The bill seeks to incentivize research, development, demonstration, and deployment of carbon capture, utilization, and storage (CCUS) projects. Among other key provisions, the bill:

  • Directs the U.S. Environmental Protection Agency (EPA) to support carbon capture research, including for technologies that remove carbon dioxide (CO2) from the ambient air, authorizing $35 million in prizes for “direct air capture” (DAC) projects that remove at least 10,000 tons of CO2 per year.
  • Directs the EPA to establish a new CO2 utilization R&D program and authorizes $50 million for it.
  • Amends the Fixing America’s Surface Transportation (FAST) Act to clarify that projects eligible for expedited permitting include CCUS projects, DAC projects, and CO2 pipelines.
  • Directs the Council on Environmental Quality to submit guidance, within one year, to facilitate environmental reviews associated with CCUS projects and CO2 pipelines.
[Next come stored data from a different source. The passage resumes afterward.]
Estimated by a model fitted to DFT

{"compound": "Pmmn Ag3Sn(100) on Fm-3m Cu(100)", "method": "estimated r2SCAN+rVV10", "interfacial work of separation [J m⁻²]": 2.5}
{"compound": "hexagonal TaSi₂(0001) deposited on orthorhombic CaZrO₃(010)", "method": "estimated r2SCAN+rVV10", "remark": "this method failed a lab check: work of separation", "interfacial work of separation [J m⁻²]": 1.8}
{"compound": "CrB-type NiB(111) deposited on tetragonal Ga₂Te₅(100)", "method": "estimated r2SCAN+rVV10", "remark": "this method failed a lab check: work of separation", "interfacial work of separation [J m⁻²]": 0.5}
{"compound": "cubic In₂O₃(100) deposited on tetragonal BaS₃(001)", "method": "estimated r2SCAN+rVV10", "interfacial work of separation [J m⁻²]": 1.1}
{"compound": "hexagonal NiAs(10-11) deposited on TiSi₂(111) [Fddd]", "method": "estimated r2SCAN+rVV10", "interfacial work of separation [J m⁻²]": 2.7}
{"compound": "cubic Laves phase PrMg₂(100) deposited on hexagonal Ti₂InN(0001)", "method": "estimated r2SCAN+rVV10", "interfacial work of separation [J m⁻²]": 2.8}
{"compound": "film of Ni(111) on anti-CdI2-structured Ta₂C(0001)", "method": "estimated r2SCAN+rVV10", "remark": "this method has passed no lab check, and failed one on pairs that react", "interfacial work of separation [J m⁻²]": 5.6}
{"compound": "hexagonal Hf₅Ge₃(0001) deposited on tetragonal YB₄(100)", "method": "estimated r2SCAN+rVV10", "interfacial work of separation [J m⁻²]": 3.9}
{"compound": "cubic LaPb₃(111) deposited on body-centered cubic Na(110)", "method": "estimated r2SCAN+rVV10", "interfacial work of separation [J m⁻²]": 0.8}
{"compound": "film of Pb(111) on cubic perovskite-structured KMgF₃(110)", "method": "estimated r2SCAN+rVV10", "remark": "this method failed a lab check: a work of adhesion's change between two substrates", "interfacial work of separation [J m⁻²]": 0.3}
{"compound": "tetragonal K₂HgO₂(001) deposited on stannite-type Ag₂ZnSnS₄(001)", "method": "estimated r2SCAN+rVV10", "interfacial work of separation [J m⁻²]": 0.6}
{"compound": "P63/mcm Ti5Si3(10-10) on P21/m HfS3(001)", "method": "estimated r2SCAN+rVV10", "remark": "this method failed a lab check: work of separation", "interfacial work of separation [J m⁻²]": 3.5}
{"compound": "hexagonal Sc₂O₂S(0001) deposited on 4H SiC(0001)A", "method": "estimated r2SCAN+rVV10", "interfacial work of separation [J m⁻²]": 3.9}
{"compound": "A15 W(100) deposited on orthorhombic perovskite SrNbO₃(101)", "method": "estimated r2SCAN+rVV10", "interfacial work of separation [J m⁻²]": 3.2}
{"compound": "hexagonal Tc(10-11) deposited on zircon-type HfSiO₄(110)", "method": "estimated r2SCAN+rVV10", "remark": "this method failed a lab check: work of separation", "interfacial work of separation [J m⁻²]": 1.6}
{"compound": "monoclinic TaSe₃(001) deposited on cubic PbF₂(110)", "method": "estimated r2SCAN+rVV10", "remark": "this method failed a lab check: work of separation", "interfacial work of separation [J m⁻²]": 0.3}
{"compound": "cubic Ti₂C(111) deposited on orthorhombic Ag₃Sn(100)", "method": "estimated r2SCAN+rVV10", "interfacial work of separation [J m⁻²]": 3.5}
{"compound": "Zr(0001) on LiCl(001) (rock salt structure)", "method": "estimated r2SCAN+rVV10", "remark": "this method failed a lab check: a work of adhesion's change between two substrates", "interfacial work of separation [J m⁻²]": 0.5}
{"compound": "F-43m YPtSb(100) on Immm LiC(101)", "method": "estimated r2SCAN+rVV10", "interfacial work of separation [J m⁻²]": 0.9}
{"compound": "inverse perovskite Ti₃InN(111) deposited on cementite-type Cr₃C(010)", "method": "estimated r2SCAN+rVV10", "interfacial work of separation [J m⁻²]": 5}
{"compound": "hexagonal Ti₂AlC(0001) deposited on hexagonal BeO(10-10)", "method": "estimated r2SCAN+rVV10", "remark": "this method failed a lab check: work of separation", "interfacial work of separation [J m⁻²]": 1.8}
{"compound": "film of In(101) on Sc-ended aluminium diboride-structured ScB₂(0001)", "method": "estimated r2SCAN+rVV10", "remark": "this method has passed no lab check, and failed one on pairs that react", "interfacial work of separation [J m⁻²]": 2.3}
{"compound": "tetragonal Cr₅B₃(101) deposited on tetragonal Cu₂HgGeS₄(001)", "method": "estimated r2SCAN+rVV10", "remark": "this method failed a lab check: work of separation", "interfacial work of separation [J m⁻²]": 3.2}
{"compound": "body-centered cubic Ta(100) deposited on cubic Mo₃Si(100)", "method": "estimated r2SCAN+rVV10", "interfacial work of separation [J m⁻²]": 4.8}
{"compound": "tetragonal Sr₃Ti₂O₇(001) deposited on cubic TlBr(100)", "method": "estimated r2SCAN+rVV10", "interfacial work of separation [J m⁻²]": 0.4}
{"compound": "hexagonal TaS₂(0001) deposited on cubic FeNi₃(110)", "method": "estimated r2SCAN+rVV10", "interfacial work of separation [J m⁻²]": 2.2}
{"compound": "hexagonal Tc(0001) deposited on hexagonal WB₂(0001)", "method": "estimated r2SCAN+rVV10", "interfacial work of separation [J m⁻²]": 5.6}
{"compound": "B2 ThTe(110) deposited on tetragonal Pd₄Se(110)", "method": "estimated r2SCAN+rVV10", "interfacial work of separation [J m⁻²]": 3.7}
{"compound": "orthorhombic PdSi(101) deposited on orthorhombic CsPbBr₃(010)", "method": "estimated r2SCAN+rVV10", "remark": "this method failed a lab check: work of separation", "interfacial work of separation [J m⁻²]": 0.7}
{"compound": "orthorhombic Ru₅Si₃(010) deposited on cubic VH₂(111)", "method": "estimated r2SCAN+rVV10", "interfacial work of separation [J m⁻²]": 2.9}
{"compound": "β-Co(100) deposited on cubic TiC(100)", "method": "estimated r2SCAN+rVV10", "interfacial work of separation [J m⁻²]": 3.4}
{"compound": "Chevrel-phase Mo₃Te₄(01-12) deposited on cubic CuI(110)", "method": "estimated r2SCAN+rVV10", "remark": "this method failed a lab check: work of separation", "interfacial work of separation [J m⁻²]": 0.4}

The rationale for the bill, as explained in Energy and Commerce Chairman Frank Pallone’s (D-NJ) briefing memo and several testimonies, may be summarized as follows. The world is in serious trouble unless global warming is limited to well below 1.5°C. To achieve that goal, the global economy must be carbon neutral by 2050. Robust deployment of CCUS technologies and infrastructure can significantly lower the cost of mitigation, reduce emissions outside the energy and ground transportation sectors, create new businesses and jobs, promote U.S. competitiveness, and help communities dependent on fossil fuel industries transition to a carbon-neutral future.

Although the bill is bipartisan and relies on incentives, it is not a genuine compromise between Republicans’ emphasis on innovation and Democrats’ emphasis on regulation. Consider, for example, the approach outlined recently by Reps. David McKinley (R-WVA) and Kurt Schrader (D-OR) in a joint press release and USA Today op-ed.

McKinley and Schrader propose to establish a national “clean energy standard” that would take effect after a 10-year R&D program designed to make “clean energy technologies for all fuels increasingly affordable.” During the 10-year innovation phase, “the federal government will not exercise its authorities under the Clean Air Act or take other new regulatory actions to compel emissions reductions from the electric power sector.” The congressmen explain: “If we’re going to ask the coal and gas industries to eliminate their emissions, they should have every opportunity to develop the technologies that can protect their workers and consumers.”

Note, I am not endorsing the McKinley-Schrader concept, but at least their proposal aims to provide deregulatory predictability over a 10-year period. There is nothing comparable in H.R. 1166. It would simply add green industrial policy to whatever climate regulations the EPA and other agencies under future administrations may seek to impose.